Do what you love and the money will take care of itself.
That’s been a popular phrase for as long as I can remember.
Wouldn’t it be great if it was true?
I’ve also heard this related phrase for as long as I can remember: just preach the gospel, love people, reach out to your neighbors, and the money will take care of itself.
It would be even better if that was true. But it’s not. In even the healthiest and strongest of churches and ministries, finances are never automatic.
In a previous post, 4 Assumptions Pastors Can No Longer Make About Church Giving Patterns, I wrote about how a downturn in church giving is no longer the early and accurate indicator of a problem in the church. Giving patterns have changed. Even people who love the church and are fully committed to its mission are not giving as much as they once did.
In this post, I’d like to walk you through some of the steps our church has discovered by trial-and-error in the last couple of years that have helped us slow down, then reverse a downward giving trend in our church.
(This article is part of an ongoing series, Money and the Small Church.)
1. Emphasize generosity, not just giving
Giving is like any other skill. Very few people are born with an inbred desire and ability to give. Everyone needs to be taught how and why giving matters. And that’s up to us, pastors.
Thankfully, the Bible is full of great teaching about stewardship and generosity, but we must always remember that God’s Word is not as concerned with our money as with our hearts. Which is why we need to teach more about generosity than giving.
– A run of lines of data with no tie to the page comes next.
Ag$_2$HgSiTeSe$_3$ (Pmn2$_1$, orthorhombic) by DFT-LDA (remark: doubtful: it includes the strain energy of another functional's geometry) → ΔE$_{mix}$ vs. Pmn21 Ag$_2$HgSiTe$_4$ and Pmn21 Ag$_2$HgSiSe$_4$ 12.47 meV atom⁻¹
Ba3O2S (P-3m1) by TASK → m$_h$* (harmonic average over directions) 1.005 m_0
Ag$_2$ZnSiS$_4$ (Pc, monoclinic), under uniaxial strain of -2% in the [001] direction by r²SCAN (remark: without LO-TO splitting) → maximum zone-center phonon frequency (no LO-TO splitting) 521 cm-1
CaSWO$_6$ (P3, trigonal) by r²SCAN → average volume per atom 13.5 Å3/atom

{"compound": "tetragonal Hf3Rh2C2", "space_group": "No. 139", "method": "r2SCAN", "zz component of the Rh electric-field-gradient tensor in its principal axis system [×10²¹ V/m²]": -9.96, "EFG asymmetry (Rh)": 0.00, "zz component of the C electric-field-gradient tensor in its principal axis system [×10²¹ V/m²]": 0.98, "EFG asymmetry (C)": 0.00}
{"compound": "orthorhombic RbK2InSb2", "space_group": "No. 72", "method": "r2SCAN+rVV10", "zz component of the Rb electric-field-gradient tensor in its principal axis system [×10²¹ V/m²]": -6.68, "EFG asymmetry (Rb)": 0.25, "Rb quadrupolar coupling constant CQ (absolute value) [MHz]": 21.6, "highest zero-field quadrupole resonance frequency of the Rb nuclei [MHz]": 10.9, "zz component of the K electric-field-gradient tensor in its principal axis system [×10²¹ V/m²]": -2.34, "EFG asymmetry (K)": 0.40}
{"compound": "monoclinic BaSr5Ag", "space_group": "No. 11", "method": "r2SCAN", "zz component of the Ba electric-field-gradient tensor in its principal axis system [×10²¹ V/m²]": -3.69, "EFG asymmetry (Ba)": 0.19, "Ba quadrupolar coupling constant CQ (absolute value) [MHz]": 21.1, "highest zero-field quadrupole resonance frequency of the Ba nuclei [MHz]": 10.6, "zz component of the Ag electric-field-gradient tensor in its principal axis system [×10²¹ V/m²]": -2.58, "EFG asymmetry (Ag)": 0.14}
{"compound": "tetragonal Ba4ZnBi4", "space_group": "No. 137", "method": "r2SCAN+rVV10", "zz component of the Ba electric-field-gradient tensor in its principal axis system [×10²¹ V/m²]": 2.61, "EFG asymmetry (Ba)": 0.78, "Ba quadrupolar coupling constant CQ (absolute value) [MHz]": 14.9, "highest zero-field quadrupole resonance frequency of the Ba nuclei [MHz]": 8.17, "zz component of the Zn electric-field-gradient tensor in its principal axis system [×10²¹ V/m²]": 0.75, "EFG asymmetry (Zn)": 0.00}
{"compound": "triclinic Ca2FeAl2Si4BO16", "space_group": "No. 2", "method": "r2SCAN+U", "zz component of the Fe electric-field-gradient tensor in its principal axis system [×10²¹ V/m²]": 3.38, "EFG asymmetry (Fe)": 0.58, "zz component of the B electric-field-gradient tensor in its principal axis system [×10²¹ V/m²]": -0.93, "EFG asymmetry (B)": 0.63, "B quadrupolar coupling constant CQ (absolute value) [MHz]": 0.912, "highest zero-field quadrupole resonance frequency of the B nuclei [MHz]": 0.485}
{"compound": "hexagonal Yb2Sn", "space_group": "No. 194", "method": "r2SCAN", "zz component of the Sn electric-field-gradient tensor in its principal axis system [×10²¹ V/m²]": 2.20, "EFG asymmetry (Sn)": 0.00}
{"compound": "hexagonal ZrOsGe", "space_group": "No. 189", "method": "r2SCAN", "zz component of the Zr electric-field-gradient tensor in its principal axis system [×10²¹ V/m²]": -3.49, "EFG asymmetry (Zr)": 0.34, "Zr quadrupolar coupling constant CQ (absolute value) [MHz]": 14.9, "highest zero-field quadrupole resonance frequency of the Zr nuclei [MHz]": 4.36}
{"compound": "monoclinic Ca4AsBr5", "space_group": "No. 12", "method": "r2SCAN+rVV10", "zz component of the As electric-field-gradient tensor in its principal axis system [×10²¹ V/m²]": 1.12, "EFG asymmetry (As)": 0.68, "As quadrupolar coupling constant CQ (absolute value) [MHz]": 8.46, "highest zero-field quadrupole resonance frequency of the As nuclei [MHz]": 4.55}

Simulation summary

formula, symmetry, case, theory, remark, result, lab value
Ga₂AlBAs₄, "P4̄2m, no. 111", "beryllium at the aluminum position, 1 out of 8", HSE06, -, theoretical largest energy gap near the Fermi level 1.147 eV; theoretical electronic gap between occupied and empty levels 0.000 eV, -
Ni₈N(111) slab, "Fm3̄m, no. 225", thickness t = 12.3 Å, r²SCAN, -, electronic density of states near the Fermi level (within about 0.2 eV) 1.195 states/eV per atom; spin polarization near the Fermi level -52.38 %; largest atomic spin magnetic moment 1.004 μ_B, -
Ti₅Te₄, "I4/m, no. 87", -, r²SCAN, -, a 10.20 Å; c-axis length 3.757 Å, "a = 10.16, c = 3.77 Å (Te4Ti5 type)"
ordered Hf₀.₅Zr₂.₅Cu₅, "I4/mmm, no. 139", -, r²SCAN, -, atomic volume 16 Å^3/atom, -
ordered Hf₂.₅Zr₁.₅N, "C2/c, no. 15", "neutral oxygen interstitial defect, vs. pure elements, 40 atoms/cell", mBEEF, doubtful: it includes the strain energy of another functional's geometry, E_f -5.4 eV, -
Ca₂Pd₂Ga(100) slab, "C2/c, no. 15", thickness t = 9.5 Å, r²SCAN, -, ⟨d_NN⟩ 2.680 Å; film thickness (nucleus to nucleus) 7.923 Å; shortest nearest-neighbor distance 2.488 Å, -
layered perovskite dipotassium nickel tetrafluoride, -, -, HSE06, not the ground state, ΔH_f -2.7 eV/atom, -
Nb₄WC₂N₃, "P3m1, no. 156", "silicon at the carbon position (site 2 of 2), with 12.5% silicon", TASK, -, electronic density of states near the Fermi level (within about 0.4 eV) 0.322 states/eV per atom, -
Simulation summary

crystal  space group  theory  least direct gap by evGW0 [eV]
CuSi₂P₃  No. 9  evGW0 from PBE  0.88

First-principles data

formula & symmetry & case & functional & average nearest-neighbour interatomic distance [Å] & slab thickness between the outermost nuclei [Å] & shortest interatomic distance [Å] \\
\hline
(11$\bar{2}$0)-oriented ordered In$_{0.6}$Ga$_{0.4}$P$_{0.4}$As$_{0.6}$ surface & R3m & 6.2-Å-thick slab & r2SCAN & 2.469 & 4.825 & 2.351 \\
Cu3Al & Pmmn & (100) surface, 8.3 Å film & r2SCAN & 2.530 & 6.423 & 2.523 \\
We ran HSE06 on Pt5Os (Cmmm, No. 65) (remark: without LO-TO splitting) and found that its highest-frequency Γ mode without LO–TO splitting is 194 1/cm.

Calculated properties

Formula, Case, Theory, Remark, Energy of the unreacted molecule adjacent to the bond vs. the isolated molecule and guest-free glass [eV]
bond-switching model of amorphous SiO2 at normal density, "reaction Si-O + NH3 → Si-NH2 + H-O of one molecule with one Si-O bond, one site chosen for a low-lying TS, d(Si–O) = 1.63 Å, ∠Si–O–Si = 133°, 4 O on the attacked Si, 2 Si on the leaving O", r²SCAN+rVV10, not checked against measurements; the glass is a bond-switching model; other bonds change too, -0.57
hydrogenated amorphous SiC with 42 atomic percent hydrogen (simulated as Si40C44H60), "reaction Si-CH3 + HF → Si-F + CH4 of one molecule with one Si-CH3 bond, one representative site: d(Si–C) = 1.88 Å, attacked Si neighbors 4 C, leaving C neighbors 3 H + 1 Si, ∠Si–C–X = 106°, 108°, 120° from this bond", r²SCAN+rVV10, not checked against measurements; the glass is a bond-switching model, -0.37
amorphous SiCN:H dielectric whose H atomic fraction is 39% (represented by Si36N22C28H54), "reaction Si-C + HBr → Si-Br + H-C of one molecule with one Si-C bond, for one 1.92 Å Si–C bond selected for low transition-state energy, attacked Si coordinated by 2 N and 2 C, leaving C by 1 H and 3 Si, at 93°, 102° and 146° to the breaking bond", rev-vdW-DF2 on r²SCAN+rVV10 geometries, not checked against measurements; the glass is a bond-switching model, -0.54
"B/P co-doped amorphous silica (3 B and 2 P per 14 Si, Si28B6P4O75 supercell)", "reaction B-O + NH3 → B-NH2 + H-O of one molecule with one B-O bond, for cleavage of one typical 1.37 Å bond between the B under attack (bound to 3 O) and the departing O (bound to 1 B and 1 Si, bond angle 138°)", rev-vdW-DF2 on r²SCAN+rVV10 geometries, not checked against measurements; the glass is a bond-switching model, -0.65
organosilica glass (SiCOH) with Si:CH3 = 3:2 (model composition Si27C18O45H54), "reaction Si-CH3 + H2S → Si-SH + CH4 of one molecule with one Si-CH3 bond, for one 1.83 Å Si–C bond selected for low transition-state energy, attacked Si coordinated by 3 O and 1 C, leaving C by 3 H and 1 Si, at 111°, 111° and 111° to the breaking bond", r²SCAN on r²SCAN+rVV10 geometries, not checked against measurements; the glass is a bond-switching model, 0.08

It’s possible to give without being generous, but no one can be generous without giving.
The size of the heart matters more than the size of the gift. If Jesus’ teachings about generosity tell us anything, they tell us that.
2. Teach stewardship, not just giving
We must never limit our financial teaching to trying to get more money out of people’s pockets. That always ends badly. Because that’s not what generosity is about.
Actually, I’ve met very few pastors who fit the stereotype of the smooth-talking, money-grubbing preacher. Instead, most of us are so concerned with not coming across that way that we swing the pendulum too far in the other direction and don’t talk about finances enough.
As pastors, we have an obligation to God and the church to teach a balanced, biblical view of stewardship, not just giving.